Kevin Dickey, deputy CIO and CISO for Contra Costa County, Calif., recently experienced this firsthand. After an attempted DDoS attack on the county network, Dickey asked his ISP for incident reporting logs. Though many ISPs keep these logs, Dickey’s did not. So it was very difficult for him to identify and fix the hole the hackers had used to launch the attack (eventually he did patch it). Dickey declines to name the ISP because he says he’s generally happy with it, but admits that the entire experience shocked him into realizing that security wasn’t as much of a priority for the ISP as he had been led to believe.

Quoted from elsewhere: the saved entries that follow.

Task: estimate the Boltzmann equation in PET-MAD, on a structure that the potential relaxed and DFT didn't result for PdGeS (space group P213) (temperature: 300).
Answer: mean lattice thermal conductivity at 300 K by the Boltzmann equation in a learned potential 17.45 W/(m K), lattice thermal conductivity in its best direction at 300 K by the Boltzmann equation in a learned potential 17.45 W/(m K), lattice thermal conductivity in its worst direction at 300 K by the Boltzmann equation in a learned potential 17.45 W/(m K), ratio of the best direction's lattice thermal conductivity to the worst's at 300 K by the Boltzmann equation in a learned potential 1.00, mean lattice thermal conductivity with one isotope of each element at 300 K by the Boltzmann equation in a learned potential 18.34 W/(m K) and mean width of the phonons, as a share of their frequency, at 300 K by the Boltzmann equation in a learned potential 0.5 %

Task: estimate the Boltzmann equation in PET-MAD, on a structure that the potential relaxed and DFT didn't result for Ba₅Zr₂O₉ (space group P2/c) (temperature: 300).
Answer: mean lattice thermal conductivity at 300 K by the Boltzmann equation in a learned potential 1.34 W/(m K), lattice thermal conductivity in its best direction at 300 K by the Boltzmann equation in a learned potential 1.71 W/(m K), lattice thermal conductivity in its worst direction at 300 K by the Boltzmann equation in a learned potential 1.07 W/(m K), ratio of the best direction's lattice thermal conductivity to the worst's at 300 K by the Boltzmann equation in a learned potential 1.59, mean lattice thermal conductivity with one isotope of each element at 300 K by the Boltzmann equation in a learned potential 1.34 W/(m K) and mean width of the phonons, as a share of their frequency, at 300 K by the Boltzmann equation in a learned potential 6.4 %

Task: estimate the Boltzmann equation in PET-MAD, on a structure that the potential relaxed and DFT didn't result for CsLiZnO₂ (space group Cccm) (temperature: 300).
Answer: mean lattice thermal conductivity at 300 K by the Boltzmann equation in a learned potential 4.04 W/(m K), lattice thermal conductivity in its best direction at 300 K by the Boltzmann equation in a learned potential 6.30 W/(m K), lattice thermal conductivity in its worst direction at 300 K by the Boltzmann equation in a learned potential 0.89 W/(m K), ratio of the best direction's lattice thermal conductivity to the worst's at 300 K by the Boltzmann equation in a learned potential 7.07, mean lattice thermal conductivity with one isotope of each element at 300 K by the Boltzmann equation in a learned potential 4.08 W/(m K) and mean width of the phonons, as a share of their frequency, at 300 K by the Boltzmann equation in a learned potential 4.6 %

Q: What does Boltzmann equation in PET-MAD, on a structure that the potential relaxed and DFT didn't give for NaBi2InO6 (space group P3) (temperature: 300)?
A: The mean lattice thermal conductivity at 300 K by the Boltzmann equation in a learned potential is 2.85 W/(m K), the mean lattice thermal conductivity with one isotope of each element at 300 K by the Boltzmann equation in a learned potential is 2.85 W/(m K), the mean width of the phonons, as a share of their frequency, at 300 K by the Boltzmann equation in a learned potential is 3.3 %, the share of the lattice thermal conductivity that is tunnelling between modes at 300 K by the Boltzmann equation in a learned potential is 18 %, the share of the heat-carrying phonons' scattering that is by four-phonon collisions at 300 K by the Boltzmann equation in a learned potential is 5 % and the free path beyond which half of the heat is carried at 300 K by the Boltzmann equation in a learned potential is 37.7 nm.

Task: estimate the Boltzmann equation in PET-OMat, on a structure that the potential relaxed and DFT didn't result for Ba₃Co(CN)₃ (space group P6₃/m) (temperature: 300).
Answer: mean lattice thermal conductivity at 300 K by the Boltzmann equation in a learned potential 2.23 W/(m K), lattice thermal conductivity in its best direction at 300 K by the Boltzmann equation in a learned potential 3.39 W/(m K), lattice thermal conductivity in its worst direction at 300 K by the Boltzmann equation in a learned potential 1.65 W/(m K), ratio of the best direction's lattice thermal conductivity to the worst's at 300 K by the Boltzmann equation in a learned potential 2.05, mean lattice thermal conductivity with one isotope of each element at 300 K by the Boltzmann equation in a learned potential 2.24 W/(m K) and mean width of the phonons, as a share of their frequency, at 300 K by the Boltzmann equation in a learned potential 4.3 %

Task: estimate the Boltzmann equation in PET-OMAD (on a structure that the potential relaxed and DFT didn't) result for monoclinic ZrO2 (space group P21/c) (temperature: 300).
Answer: mean lattice thermal conductivity at 300 K by the Boltzmann equation in a learned potential 9.00 W/(m K), lattice thermal conductivity in its best direction at 300 K by the Boltzmann equation in a learned potential 10.10 W/(m K), lattice thermal conductivity in its worst direction at 300 K by the Boltzmann equation in a learned potential 7.40 W/(m K), ratio of the best direction's lattice thermal conductivity to the worst's at 300 K by the Boltzmann equation in a learned potential 1.36, mean lattice thermal conductivity with one isotope of each element at 300 K by the Boltzmann equation in a learned potential 9.10 W/(m K) and mean width of the phonons, as a share of their frequency, at 300 K by the Boltzmann equation in a learned potential 1.8 %
In the lab, ZrO2 (P21/c) shows a thermal conductivity of 7.1 W/(m K) (monoclinic, ceramic, 298 K, undoped).

Q: What does Boltzmann equation in PET-OMAD (on a structure that the potential relaxed and DFT didn't) give for BaHf2O5 (space group Cmmm) (temperature: 300)?
A: The mean lattice thermal conductivity at 300 K by the Boltzmann equation in a learned potential is 7.57 W/(m K).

Lawyers wonder if one reason ISPs shy away from security is a legal one. According to Benjamin Wright, a Dallas attorney who participated in the mock trial and specializes in Internet law, ISPs don’t want to guarantee security because that could conceivably put them at risk for a negligence or invasion of privacy lawsuit. Wright alleges that scanning subscriber computers could violate privacy laws even after the packet leaves the desktop. Also, what happens if an ISP conducts a scan and blocks 100 threats but misses one? Zittrain says that if ISPs start taking responsibility for more than just carrying traffic, they could be making themselves legally liable. No lawsuits have been filed for this kind of negligence so far, but Zittrain says that an ISP knowingly permitting a zombie computer to remain on its network, which then wreaks havoc, could find itself sued. However, he doubts ISPs can be held legally accountable unless they have promised to protect their customers completely. "That’s precisely why they’re not promising complete protection," Zittrain says.